God Doesn't Just Help Us Progress a Little Bit and Then Forget About Us

Hi. It's been a while. I apologize; life got really busy with law school and studying for the bar and trying to not fall apart too much during my first year as a lawyer....*sigh*.... but, recently I've been feeling like I needed to work harder on my testimony of Jesus Christ, and I started thinking about how much it helped my testimony to share spiritual experiences with everyone through this blog, so...I decided to dust off the pages and attempt to share some of those experiences again.

For those of you who don't know, I'm a prosecutor. Recently I was in a trial where the defendant was charged with 4 counts of criminal misdemeanor charges. Whenever I'm in trial I completely block out everyone else that is in the courtroom because my brain is so focused on getting all the elements of the crime proven beyond a reasonable doubt, objecting when the time is right, and having to argue against any objections made against my case. That's probably why I didn't notice that our 3 new interns were in the courtroom observing me until we took a lunch break. 

As the three interns started talking to me during our break, all excited about what they had observed and asking me questions about why I did something or why an objection was sustained, I started reflecting on my own time as a legal intern. One of the interns asked me about my closing later that day - how cool it was that I checked off each element as I went through the jury instructions during my first closing. I kinda laughed and thought about how I'd had that EXACT same conversation about 2 years ago after I watched my first jury trial as an intern with the City of Spokane. I remember that attorney telling me that's pretty typical to do a first closing like that. And now, as I've had several trials of my own at this point and witnessed several of my coworkers do trials, I've come to learn he was right; it is a very typical first closing. 
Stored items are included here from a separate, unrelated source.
Calculated properties

Formula & Case & Method & Remark & Result \\
\hline
nitrogen vacancy near the interface of (0001)-oriented GaN with Al2O3 & 4.1 Å deep in GaN from interface 1, the Ga-polar (0001) face of GaN in contact with Al2O3, 4-fold Ga coordinated & r²SCAN & one site in one model; the same calculation in HSE06 missed its lab check & (+1/0) charge transition level above the VBM of GaN 2.29 eV \\
N3≡Ga• dangling bond near the Si3N4/GaN polar-face interfaces & 0.6 Å inside GaN from interface 1, Si3N4/GaN on the (0001) Ga face & HSE & one site in one model; the defect moves or rebonds away from this site; this method failed its lab check on Si and SiC & (+1/-1) charge transition level above the VBM of GaN 2.44 eV; trap level (+1/-1) below EC of GaN 0.78 eV; trap energy ET − EV for the +1/-1 transition, with respect to the a-Si3N4 valence band 1.90 eV; trap depth below the conduction band of amorphous Si3N4, +1/-1 transition 2.54 eV \\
We ran PET-MAD-S 1.6 (machine-learned potential) on InGa2BP4 (P3m1) (P3m1 order with 40% unlike pairs) and found that its total energy with respect to the P3m1 configuration with 20% unlike-atom pairs is -1.706 meV/atom. When ordered MoS1.5Te0.5 (P-6m2, #187) (P3m1 order with 15% unlike pairs) is calculated with DFT-PBE (remark: doubtful: it includes the strain energy of another functional's geometry), the total energy with respect to the P3m1 configuration with 20% unlike-atom pairs is 7.405 meV/atom. We ran DFT-PBEsol on Cd2Hg3ZnTe6 (P3m1, #156) (P3m1 order with 10% unlike pairs) and found that its total energy with respect to the P3m1 configuration with 20% unlike-atom pairs is 0.445 meV/atom. When ordered CdS0.25Se0.25Te0.5 (P3m1, #156) (P3m1 order with 10% unlike pairs) is calculated with LAK (remark: doubtful: it includes the strain energy of another functional's geometry), the total energy with respect to the P3m1 configuration with 20% unlike-atom pairs is -1.500 meV/atom.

{"formula": "perovskite KZnF3", "sg": "Pm-3m", "case": "Ga substituting for Zn, 25% Ga", "xc": "PBEsol", "remark": "doubtful", "total spin moment per cell [Bohr magnetons]": 0.406, "maximum site-projected spin moment [Bohr magnetons]": 0.141}
{"formula": "rhombohedral Bi1 In5 Sb4", "sg": "R3m", "xc": "PBEsol", "lowest zone-centre optic mode frequency (negative when imaginary) [cm-1]": 20.06}
{"formula": "RbMnSb", "sg": "P4/nmm", "case": "(100) surface, 4.6 Å film", "xc": "PBEsol", "remark": "not the ground state", "density of states N(E) averaged over approximately EF ± 0.2 eV [states/eV per atom]": 0.582, "DOS spin polarization near EF [%]": 1.68, "maximum site-projected spin moment [Bohr magnetons]": 3.493}
{"formula": "monoclinic ordered Si₀.₅Ge₀.₃Sn₀.₂", "sg": "Cm", "case": "point defect Sb_Si (site 4 of 5), 1-in-15 replacement", "xc": "LDA", "calculated E_LUMO − E_HOMO [eV]": 0.000}
{"formula": "InAl2N3", "sg": "P3m1", "case": "neutral Al vacancy (site 3 of 4), 36-atom cell", "xc": "PBEsol", "remark": "doubtful: the moment doesn't fit the electron count, so bands are partly filled on this k-mesh", "total spin moment per cell [Bohr magnetons]": 2.662, "maximum site-projected spin moment [Bohr magnetons]": 0.410}
{"formula": "trigonal C2 Si1 Ti1", "sg": "P3m1", "xc": "PBEsol", "directionally averaged hole effective mass (harmonic mean) [m_e]": 0.324, "shear modulus (VRH average) [GPa]": 77.81, "Young's modulus E in the Hill approximation [GPa]": 204.0, "second-order elastic constant C11 [GPa]": 348.2, "second-order elastic constant C12 [GPa]": 133.2}
{"formula": "ordered GaTe₀.₃₇₅Se₀.₁₂₅S₀.₅", "case": "sheet", "xc": "r²SCAN", "remark": "doubtful: the cell and its end members may not have kept one structure", "ΔE_mix vs. isostructural 2D Ga₂SeS and 2D Ga₂TeS [meV atom⁻¹]": 0.431}
{"formula": "AlGaO3", "sg": "R3c", "xc": "PBEsol", "unit-cell parameter a [Å]": 4.890, "c [Å]": 13.20, "ρ [g/cm3]": 5.273, "average nearest-neighbor distance [Å]": 1.885, "mean Al–neighbor distance (6 nearest neighbors) [Å]": 1.923}
{"formula": "orthorhombic BaCO₃ (barium carbonate)", "sg": "Pnma", "case": "(001) surface plane, d_slab = 4.4 Å", "xc": "LDA", "E_vac − E_VBM [eV]": 4.81}
{"formula": "CrSi2-type tantalum digermanide(0001) surface", "case": "d_slab = 9.0 Å", "xc": "AM05", "remark": "doubtful: it includes the strain energy of another functional's geometry", "γ_surf [J/m²]": 2.07}
{"formula": "rhombohedral C3 Ge1 Sn4", "sg": "R3m", "case": "neutral point defect Sn_Ge, 32 atoms/cell", "xc": "rev-vdW-DF2", "density of states N(E) averaged over approximately EF ± 0.4 eV [states/eV per atom]": 0.194}
{"formula": "AgInTe2", "sg": "R3m", "case": "(11-20) surface, 9.3 Å film", "xc": "WC", "γ_surf [J/m²]": 0.22}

gamma-Ge3N4 by r²SCAN (remark: doubtful: it includes the strain energy of another functional's geometry) -> energy relative to the P63/m structure 78.01 meV/atom
orthorhombic SnFeGe (#46), antiferromagnetic order between adjacent (110) planes by LDA -> density of states within about 0.4 eV of the Fermi level 0.821 states/eV per atom, largest spin moment on one atom 1.440 μB, energy relative to the ferromagnetic start 120.1 meV per Fe atom
SnO2 (Fd-3m), on the lattice of TiO2 by HSE06 -> theoretical band gap 5.45 eV [experiment: unstrained SnO2 (tetragonal): band gap 3.6 eV (bulk value)]
tetragonal YH2F (#123), at 3 GPa by vdW-DF-C09 -> theoretical smallest direct gap 2.304 eV
ordered Sn0.5Ge0.5Se, 2D sheet by revTPSS -> hole mass (harmonic mean over directions) 0.140 m_e
orthorhombic ordered PtGe0.5Si0.5 (#31) by GGA-PBE -> lattice constant a 3.653 Å, lattice constant b 5.798 Å, lattice constant c 6.092 Å, density 12.63 g/cm³, mean distance to the nearest neighbour 2.483 Å, shortest distance from Ge to its first shell of neighbours 2.523 Å
tetragonal RbAgS (#139) by PW91 -> hole mass (harmonic mean over directions) 1.409 m_e
K3In3Bi2 (P-6m2) by r²SCAN (remark: doubtful: the k-mesh, or the interpolation on it, may be too coarse) -> density 4.766 g/cm³, mean distance to the nearest neighbour 3.303 Å, lattice constant a 5.744 Å, lattice constant c 10.73 Å, mean distance from the In site to its first shell of neighbours 3.664 Å
VMoTe4, 2D sheet by GGA-PBEsol -> density of states within about 0.2 eV of the Fermi level 0.467 states/eV per atom
rhombohedral CdInAlO4 (#160) by MACE-MPA-0 (machine-learned potential) (remark: without LO-TO splitting) -> highest zone-center phonon frequency 635 cm⁻¹
tetragonal RuFe2Co (#123) by SevenNet-0 (machine-learned potential) (remark: doubtful: it relaxed to a cell whose proportions differ from the given one's by over 8%) -> bulk modulus 184 GPa
rhombohedral Sn2PbSi (#160) by rev-vdW-DF2 -> formation energy 0.27 eV per atom
L12 Ni3Si by CHGNet 0.3.0 (machine-learned potential) -> bulk modulus 217 GPa
tetragonal TaVS5 (#107) by PET-MAD-S 1.6 (machine-learned potential) (remark: without LO-TO splitting) -> highest zone-center phonon frequency 465 cm⁻¹
trigonal MgPbSSe (#156) by LDA -> formation energy -0.82 eV per atom
tetragonal In6Sb5Bi (#115) by PET-OMAD-S (machine-learned potential) -> lowest optical phonon at the zone centre (negative if imaginary) 28.81 cm⁻¹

Very typical, very quick lesson on a first closing for a prosecutor in trial. But it was a lesson I had to learn, even though it was so simple. Even though now it seems so obvious and silly to NOT do my first closing like that; I still had to learn that skill.

Having these interns around has made me realize how far I have come since I first started out on this journey a little over 5 years ago - I literally knew nothing when I first started as a paralegal back in the summer of 2019, and now I'm in court on an almost daily basis, sometimes deferring to the court because I have no idea what to do, but more often than not making a case for why the court should do something a certain way. It has been incredible to see what God has been able to create with a willing heart. 

I'm reminded of a blog post I wrote back in the summer of 2017, right after I went to my first NBA Summer League (yeah, of COURSE I'm mentioning basketball. After this past season how could I NOT?!?) Here's a quote from that blog that I find sooo relevant to Present Cassandra's life (and not just cuz of the Jayson Tatum shoutout):

"As I was watching Jayson Tatum on the court, proving his worth to our team, I kept mentioning how 5 years from now when I'm wearing his jersey, I'll remember getting to see him play at Summer League his rookie year, and it made me think of Past Cassandra, and where she once was, 6 years ago, figuring out her life, and sloppily making mistakes, but pushing her hardest to prove that she was worth the fight. She was worth the long hours, the stressed out days, the rumors, the changing of friends, the off days; she was worth it. She wouldn't have become me if she had given up, or settled for mediocrity." ~ Life Gave Me My Own Summer League, July 2017

Let me just change a couple words to make this fit Present Cassandra's life:

"As I was watching Jayson Tatum on the court, proving his worth to our team, I kept mentioning how 5 years from now when I'm wearing his jersey, I'll remember getting to see him win his first Championship, and it made me think of Past Cassandra, and where she once was, 5 years ago, figuring out her life, and sloppily making mistakes, but pushing her hardest to prove that she was worth the fight. She was worth the long hours, the stressed out days, the anxiety, the falling apart in front of friends, the off days; she was worth it. She wouldn't have become me if she had given up, or settled for mediocrity." June 2024

Isn't it crazy how God doesn't just help us progress a little bit and then forget about us? Isn't it crazy that He cares so much for us that He will keep putting us in positions where we can choose to move forward, even though it is going to be crazy hard? He sees our potential and provides us with opportunities to achieve that potential. Instead of being content with where I was at in 2017, God prompted me to keep progressing! It was an answer to countless prayers that pushed me down the lawyer path and got me here, as a licensed attorney practicing law in the state of Idaho.

Even though none of it has come naturally or easily, I have seen myself progress. I have seen myself become something I would never have believed I could become. I have argued and won motions in court; I have won trials; I have negotiated cases; I have grown more and more confident in my ability to speak up and advocate not only for others but for myself! 

It is crazy to see how much potential God sees in us; He wants us to grow and move forward. It has been absolutely humbling to realize that God wants me to meet my full potential and is not afraid to take me down the hard paths in order to achieve it. I am for the millionth time reminded of the currant bush allegory shared by Elder Christofferson. 

There were sooo many times in the past 5 years where I "clenched my fists and shook them at heaven" and asked God "how could you do this to me?!" I have had to be humbled countless times as I'm reminded that God has a full picture of my future and is taking me down the paths that will get me to the best one, even though they are hard! He knows what we are capable of. In the middle of the trials or the hard times it can be very overwhelming or lonely - but, now that I can reflect back on the past several years, I see the growth. I see this little baby attorney that I have become and have so much hope for the growth that is still occurring and will occur in my future.

I am constantly in awe of what God is able to do with me - ME, the anxiety filled, people pleasing, basketball obsessed girl. He truly is a God of creation. I cannot wait to see what more He is able to create with my life.